Problem Informations

• Problem Index: 1920
• Problem Link: Build Array from Permutation
• Topics: Array, Simulation

Problem Description

Given a zero-based permutation nums (0-indexed), build an array ans of the same length where $ans[i] = nums[nums[i]]$ for each $0 \leq i < nums.length$ and return it.

A zero-based permutation nums is an array of distinct integers from $0$ to $nums.length - 1$ (inclusive).

Example 1:

Input: nums = [0,2,1,5,3,4]
Output: [0,1,2,4,5,3]
Explanation: The array ans is built as follows: 
ans = [nums[nums[0]], nums[nums[1]], nums[nums[2]], nums[nums[3]], nums[nums[4]], nums[nums[5]]]
    = [nums[0], nums[2], nums[1], nums[5], nums[3], nums[4]]
    = [0,1,2,4,5,3]

Example 2:

Input: nums = [5,0,1,2,3,4]
Output: [4,5,0,1,2,3]
Explanation: The array ans is built as follows:
ans = [nums[nums[0]], nums[nums[1]], nums[nums[2]], nums[nums[3]], nums[nums[4]], nums[nums[5]]]
    = [nums[5], nums[0], nums[1], nums[2], nums[3], nums[4]]
    = [4,5,0,1,2,3]

Constraints:

• $1 \leq nums.length \leq 1000$
• $0 \leq nums[i] < nums.length$
• The elements in nums are distinct.

Follow-up: Can you solve it without using an extra space (i.e., $O(1)$ memory)?

Intuition

The problem involves constructing a new array from a given permutation of integers. The primary task is to use each index of the array to map to another index in the same array and fetch the value at that mapped index. This type of problem requires understanding the permutation nature of the array, leveraging its zero-based indexing, and forming a new array using the specified transformation rule.

Approach

To solve this problem, we will take advantage of the permutation properties of the input array nums. Since nums is a zero-based permutation, each element nums[i] is a distinct integer ranging from 0 to nums.length - 1. Given this property, we are guaranteed that there will be no out-of-bound errors or duplicate entries.

1. Initialization: First, we determine the length of the input array nums.
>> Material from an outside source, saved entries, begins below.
According to LAK on r2SCAN geometries, a Ga atom (neighbours O at 1.83, 1.86 and 1.89 Å; H at 1.54 Å; nearest metal Ga at 3.06 Å; 1.54 Å from the defect) at interstitial H (charge -1; as H on metal; nearest metals Ga at 1.5 Å and In at 3.3 Å) in a-InGaZnO₄ (low density, 4.75 g/cc) (remark: such values missed their lab check; a learned potential made the glass; usually not the lowest form at this charge) has a C_Q(⁷¹Ga) of -29.3 MHz and a η (EFG) of 0.58.
At the transition-state theory on optB88-vdW//r2SCAN+rVV10 level, the reaction O-H* + Mo(NtBu)2(NMe2)2 → O-Mo(NtBu)2(NMe2)* + HNMe2 (Mo(NtBu)2(NMe2)2 = bis(tert-butylimido)bis(dimethylamido)molybdenum) at a full inhibitor layer of bis(dimethylamino)dimethylsilane (bound by SiMe2(NMe2)2 + H* → SiC4H12N* + C2H7N; 2.1 per nm²) on OH-terminated amorphous SiO₂ (4.1 OH nm⁻²) (1.45 nm² cell, gas at 10 Pa) (remark: not checked against measurements; from a constrained structure, not a true saddle; one patch of a glass that a learned potential made; the slab has a lower form; with estimated vibrations) shows a log10 of net reaction events per site per second at 150 °C, disregarding competing reactions of -6.6, a log10 of net reaction events per site per second at 250 °C, disregarding competing reactions of -6.9 and a log10 of net reaction events per site per second at 350 °C, disregarding competing reactions of -7.1.
According to DFT (r2SCAN), substitutional magnesium on the gallium site in β-gallium oxide [C2/m, #12] (on the 4i site with 6 O neighbours at a mean 2.00 Å) has a net atomic charge of Mg from Bader analysis, defect charge state -1 of 1.76 e.
According to r2SCAN-D4//ωB97X-D3(BJ), the gas-phase dissociative ionization e⁻ + Ru(dmae)2 → Ru(dmae) + dmae⁺ (rearranged) + 2 e⁻ (dmae: 2-dimethylaminoethoxo) (remark: not checked against measurements; a ground state's spin is unsure) has a thermodynamic threshold energy at 0 K of 10.12 eV.
According to LAK on r2SCAN geometries, a Ga atom (bonded to 4 O and 1 H; to 4 O without the defect; 2.15 Å from the defect) at interstitial H (charge -1; as H on metal; nearest metals In at 1.8 Å, In at 2.0 Å, Ga at 2.1 Å, In at 2.6 Å and In at 3.5 Å) in amorphous In-Ga-Zn-O (In:Ga:Zn = 4:2:3) (remark: such values missed their lab check; a learned potential made the glass; usually not the lowest form at this charge) has a C_Q(⁷¹Ga) of -7.0 MHz.
According to scalar-relativistic r2SCAN, a pair of neutral Sr and Ta atoms in vacuum (lowest electronic state found) has an ε_HOMO(R = 0.8 Å) of -4.58 eV, an ε_HOMO(R = 0.9 Å) of -4.42 eV, an ε_HOMO(R = 1 Å) of -4.80 eV, an ε_HOMO(R = 1.1 Å) of -4.08 eV, an ε_HOMO(R = 1.2 Å) of -4.35 eV and an ε_HOMO(R = 1.3 Å) of -3.61 eV.
According to DFT (r2SCAN), an O atom (bonded to 1 In and 3 Zn; 3.80 Å from the defect) at an O vacancy holding two H (charge +2; as one H on metal and a hydroxyl; the missing O was bonded to 4 Zn; nearest metals Zn at 2.0 Å, Zn at 2.3 Å, Zn at 2.3 Å, Zn at 2.3 Å and Zn at 3.5 Å) in amorphous In-Ga-Zn-O (In:Ga:Zn = 1:1:4) (remark: not checked against measurements; a learned potential made the glass; without the cell's charged background, about 0.2 eV higher per unit of positive charge; with the core hole its sign may differ) has an O 1s binding energy shift in the initial-state approximation, relative to the O mean in the pristine film of 0.39 eV and a change in the atom's initial-state O 1s binding energy on introducing the defect of -0.04 eV.
According to RPBE//rev-vdW-DF2, atomic P adsorbed on Si-terminated IrSi(011) (axes b < a < c) (1.57 nm² cell) (remark: not checked against measurements; lies above a mixture of thinner and denser layers in rev-vdW-DF2) has an E_f per adsorbate at 2.5 nm⁻² (average, referenced to PH₃(g) and H₂(g)) of -0.54 eV and an E_f per adsorbate at 12.7 nm⁻² (average, referenced to PH₃(g) and H₂(g)) of -0.30 eV.
According to r2SCAN+rVV10, a surface Ni atom (bonded to 6 Al and 4 Ni, and to Cl of the adsorbate; 0.2 Å below the adsorbate-free surface's top heavy atom; one of 3 alike) beside reacted WCl6 (split into Cl4W (on Al and Ni) and 2 × Cl (on Al and Ni)) on bare NiAl(110) (coverage 1.08 per nm²) (remark: other products may be lower) has a smallest bond length d(Ni–Al) of 2.38 Å, a longest Ni–Al bond length of 2.64 Å, a min. Ni-Ni bond distance of 2.77 Å, a longest Ni–Ni bond of 2.88 Å and a Ni–Cl bond length to the adsorbate of 2.37 Å.
At the optB88-vdW//rev-vdW-DF2 level, AlBrI on Al/Sc-terminated Al₃Sc(111) (remark: the same calculation in rev-vdW-DF2 missed its lab check) shows a ΔE_form (ref. Al(s), HBr(g), HI(g), H₂(g)) of -3.58 eV.
According to LC-ωPBE-D3(BJ)/SMD//B3LYP-D4, the rupture of the Si–O linkage of Si(OH)₂F-OH by HF acting together with H₃O⁺ in water (3 further explicit waters, etchant at 1 mol/L, its parts already together, associative path) (remark: this method missed its lab check) has a free energy of activation ΔG_act (25 °C, max. rise from reactants or any prior minimum) of 51.4 kJ/mol and a common logarithm of the transition-state theory (TST) rate per bond per second with 1 molar pre-associated etchant at 25 °C of 3.8.
According to r2SCAN+rVV10, one Ne atom in amorphous-phase Si₃N₄ (at one cell's bottleneck, in a ring of 5 Si and 5 N atoms, centred 1.28 Å from the nearest atom of the undisturbed glass, closest contact Ne to Si 2.08 Å, at the transition state) (remark: a learned potential made the glass; bonds of the glass change) has a maximum guest harmonic frequency in the frozen-host approximation of 540 cm-1 and a 2nd highest harmonic normal-mode frequency of the gas species with the glass network fixed of 330 cm-1.
According to r2SCAN+rVV10, Hf₀.₅Zr₀.₅O₂ in the polar orthorhombic Pca2_1 structure with Al replacing 12.5% and Ge replacing 6.25% of the cations, charge-balanced by vacancies on 3.12% of the O sites (stress-free, one quasi-random Hf13Zr13Al4Ge2O62 cell, single domain, axis 1 the long one and 3 along the polarization as counted from fluorite) (remark: the polar phase is strongly distorted) has a frozen-ion piezoelectric constant e33 of 0.39 C/m2, an internal-strain term of e33 of -2.10 C/m2 and an elastic constant C33 without internal-strain relaxation of 426 GPa.
According to HSE06-D3//r2SCAN+rVV10, SiMe3(OMe) adsorbed on 4H-SiC(0001), with one OH on each top Si atom (coverage 1.02 per nm², intact) (remark: not checked against measurements; an idealized termination) has an energy of adsorption, negative when adsorption is favorable of -0.55 eV.
According to PBEsol on r2SCAN geometries, Hf solute atom at an Rh lattice site, coherent TB on (111), in cubic rhodium [Fm3̄m, #225] (remark: not checked against measurements) has an E_seg at the site nearest the fault plane, negative for binding of -0.047 eV and a ΔE_seg (most favorable site near the fault, negative = segregation favored) of -0.123 eV.
At the r2SCAN+rVV10//rev-vdW-DF2 level, H2 adsorbed on Ru(0001) precovered with 11.8 O per nm² (1.02 nm² cell) (remark: the same calculation in rev-vdW-DF2 missed its lab check on clean surfaces; a stray imaginary mode, so a lower structure may lie near) shows an E_ad (negative = bound) of -0.08 eV.
According to DFT (r2SCAN), Sb on Y's site in cubic Y2O3 [Ia-3] (charge +2, on the Y site with 6 O at 2.28 Å) has a mean Bader charge per atom for 6 O atoms lying 2.0 Å from the defect center of -1.39 e, a mean Bader charge per atom for 6 Y atoms lying 3.5 Å from the defect center of 2.20 e and a mean Bader charge per atom for 3 Y atoms lying 4.0 Å from the defect center of 2.20 e.
According to RPBE//r2SCAN+rVV10, the reaction SiMe3(NMe2) → C5H14NSi* + H* (by C-H scission; SiMe3(NMe2) = (dimethylamino)trimethylsilane) on clean Pt(111) (1.07 nm² cell) (remark: r2SCAN+rVV10 missed its lab check on barriers; its electronic state is in doubt) has an E_TS − E_IS, with the adsorbed state as initial state (IS) of 0.87 eV and a transition-state level, with the zero of energy at the separated reactants of 1.43 eV.
At the r2SCAN+rVV10 level, tetragonal (P42/nmc) Hf₀.₅Zr₀.₅O₂:Mg with Mg at a cation-site fraction of 3.12% and compensating V_O at an O-site fraction of 1.56% (clamped to the polar phase's (111) plane at -3% biaxial strain, in its own lowest orientation, one quasi-random Zr16Hf15MgO63 cell) (remark: the tetragonal cell is distorted, and is tetragonal only on average) shows an effective coordination of Mg atoms of 4.5, a d_mean(Mg), bond length of 2.040 Å, an effective coordination of Hf atoms of 6.3, a d_mean(Hf), bond length of 2.113 Å, an effective coordination of Zr atoms of 6.4 and a d_mean(Zr), bond length of 2.136 Å.
According to transition-state theory on RPBE with r2SCAN+rVV10's prefactor, a single Co adatom on Cu(111) (remark: the same calculation in r2SCAN+rVV10 missed its lab check on barriers; only a scale, as the barrier is under 3 kT) has a per-path rate constant for hopping in the lowest-barrier direction at 25 °C of 4.1e+11 s⁻¹, a per-path rate constant for hopping in the lowest-barrier direction at 100 °C of 5.7e+11 s⁻¹, a per-path rate constant for hopping in the lowest-barrier direction at 250 °C of 8.3e+11 s⁻¹ and a per-path rate constant for hopping in the lowest-barrier direction at 400 °C of 1e+12 s⁻¹.
At the HSE06 + transition-state theory with a kT/h prefactor level, Si_2O≡Si dangling bond near the interface in Si(001)/SiO₂/HfO₂ (0.5 Å into the Si from interface 4, the lower (001) face of Si against SiO2, total charge 0, reaction: Si-H + H2S → Si-SH + H2) (remark: one path at one site in one model; not checked against measurements) shows an order of magnitude, log10(k/s⁻¹), of the forward rate with zero-point vibrational energy correction at 125 °C of -6.8 and an order of magnitude, log10(k/s⁻¹), of the forward rate with zero-point vibrational energy correction at 400 °C of 1.5.
At the ωB97M-V//ωB97X-D3(BJ) level, gaseous GeMe2(NMe2) (name: (dimethylamido)dimethylgermanium) shows an energy of the relaxed cation relative to the cation at the neutral geometry of -1.05 eV and a ΔE for anion relaxation from the neutral equilibrium structure of -0.65 eV.
According to ωB97M-V//ωB97X-D3(BJ), gaseous SnCl4(NHMe2) (name: tetrachloro(dimethylamine)tin) (remark: not checked against measurements) has a vertical IE of 10.75 eV, an adiabatic ionization energy (cation is a weakly bound complex of fragments) of 8.63 eV, an electron affinity (vertical) of 0.77 eV, an EA_ad of 2.09 eV and an anion vertical electron detachment energy (VEDE) of 3.14 eV.
At the r2SCAN+rVV10 on rescaled rev-vdW-DF2 geometries level, C diffusion toward the bulk at the Mo(110) surface (1.8 C atoms/nm², from its most stable site on the surface to that up to 2.15 Å deep) shows an energy barrier for the entire pathway, neglecting zero-point vibrational energy of 1.80 eV.
According to ωB97M-V//ωB97X-D3(BJ), gaseous SeH(SiH3) (name: hydrido(silyl)selenium) has a Se 4p character of the vertically ionized orbital of 92 %, a H 1s character of the vertically ionized orbital of 7 % and an RMS radius of the orbital vacated by vertical ionization of 1.6 Å.
At the HSE06//r2SCAN+rVV10 level, InP (110) surface, bare before adsorption, with 16.3 × 10¹⁴ H atoms/cm² adsorbed (1.47 nm² cell) (remark: a rebuilt layer, which a real surface needn't reach; r2SCAN+rVV10 missed its lab check on level shifts) shows a valence band maximum of the slab's upper half relative to vacuum of -4.64 eV and a conduction band edge of the slab's upper half on the absolute (vacuum) scale of -2.13 eV.
According to DFT (r2SCAN), an O atom (bonded to 2 In and 1 Ga; 2.70 Å from the defect) at interstitial H (charge -1; as a hydroxyl; nearest metals In at 2.4 Å, In at 2.7 Å, In at 2.7 Å, In at 2.8 Å and In at 3.0 Å) in amorphous In-Ga-O with In:Ga = 1:2 (remark: such values missed their lab check; a learned potential made the glass; it may ionize in a larger cell; metals trap two of the electrons, and in HSE06 such forms are almost never as stable as charge +1; includes a lasting rearrangement of the glass) has a C_Q(¹⁷O) of 5.11 MHz and a η (EFG) of 0.35.
According to DFT (LDA), m-ZrO₂ (P21/c) (clamped to the polar phase's (111) plane at +3% biaxial strain, in its own lowest orientation) (remark: not checked against measurements) has a ⟨ε^S⟩, static relative permittivity of 21.1, a clamped out-of-plane static dielectric constant, long axis tilted ~55° and 2-fold axis ~55° from the film normal, the normal lying within the obtuse angle of 21.2, an orientationally averaged ε_∞ of 5.45, a smallest principal component of the clamped static dielectric tensor of 17.3, a second-largest principal static permittivity at constant strain of 22.2 and a largest principal static dielectric constant at fixed strain of 23.8.
At the hybrid DFT (HSE06) level, a Hf atom (bonded to 8 O at 2.10 to 2.38 Å; 5.0 Å into the amorphous HfO2 from the interface) in a stack of HfO₂/Ge(001) interface (remark: one small model of the interface) shows a q_Hf (IAO, ground state) of 1.56 e.
At the r2SCAN+rVV10 level, the reaction O-H* + Ru(EtCp)2 → O-Ru(EtCp)* + EtCpH (Ru(EtCp)2 = bis(ethylcyclopentadienyl)ruthenium) at a full inhibitor layer of aniline (bound by aniline + OH* → C6H6N* + H2O; 4.2 per nm²), less one molecule per cell, on OH-terminated amorphous HfO₂ (6.7 OH nm⁻²) (1.19 nm² cell) (remark: not checked against measurements; one patch of a glass that a learned potential made) shows a ΔE_r for forming the adsorbed products from the non-interacting reactants of 0.72 eV and a ΔE, separated reactants → separated products of 1.60 eV.
According to rev-vdW-DF2, the band of the rock of CH3 bonded to C (mixed with the C-C stretch of CH3 bonded to C; rock of CH3 bonded to N; the 4th highest in wavenumber of 4 such; 2 modes per cell) at the reacting site after the step Si-H* + Hf(NEtMe)4 → Si-Hf(NEtMe)3* + HNEtMe on dimerized Si(100) slab (2×1 reconstruction, one terminal H per dimer atom) (1.2 nm² cell) (remark: not checked against measurements; the product may have lower forms) has an IR intensity per cell with the field normal to the surface of 5.3 km/mol.
At the r2SCAN+rVV10 level, a free-standing (110)-cut membrane of rutile-structured TiO₂ (P42/mnm) comprising 6 cationic layers (2×1 cell, bare) (remark: not checked against measurements; these methods wrongly put other TiO2 phases below rutile) shows an energy above the bulk P42/mnm rutile phase of 173.1 meV per cation.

We then initialize an empty array result of the same length to store the transformed values.

2. Transformation Rule: We iterate over each index i in the array nums. For each index i, we set result[i] to nums[nums[i]]. This operation effectively uses the current element nums[i] as an index to fetch the value from nums, creating a new sequence in the result array.

3. Result Compilation: After populating the result array by iterating over all indices, we return result as the final output.

This approach transforms the array in $O(n)$ time complexity, where $n$ is the length of the array, as it involves a single pass through the array to compute the result. The algorithm also uses $O(n)$ space to store the resultant array. Given the constraints, this approach is efficient and straightforward, utilizing the specific nature of permutations to carry out the transformation.

Code

C++

class Solution {
public:
    // Function to build a rearranged array based on given permutation rule
    vector<int> buildArray(vector<int>& nums) {
        int length = nums.size();  // Get the length of the nums array
        vector<int> result(length); // Initialize the result array with the same length

        // Iterate through each element in nums to build the result array
        for (int i = 0; i < length; i++) {
            result[i] = nums[nums[i]]; // Set each element to nums[nums[i]]
        }

        return result; // Return the constructed array
    }
};

Python

class Solution:
    # Function to build a rearranged array based on given permutation rule
    def buildArray(self, nums):
        length = len(nums)  # Get the length of the nums array
        result = [0] * length  # Initialize the result array with the same length

        # Iterate through each element in nums to build the result array
        for i in range(length):
            result[i] = nums[nums[i]]  # Set each element to nums[nums[i]]

        return result  # Return the constructed array

Complexity

• Time complexity: $O(n)$

  The time complexity of the given function is $O(n)$, where $n$ is the length of the input array nums. This is because the function iterates through the array nums once, performing a constant-time operation for each element to populate the result array.

• Space complexity: $O(n)$

  The space complexity is $O(n)$ due to the creation of the result array, which is of the same length as the input array nums. Aside from the input and output arrays, no additional space is used.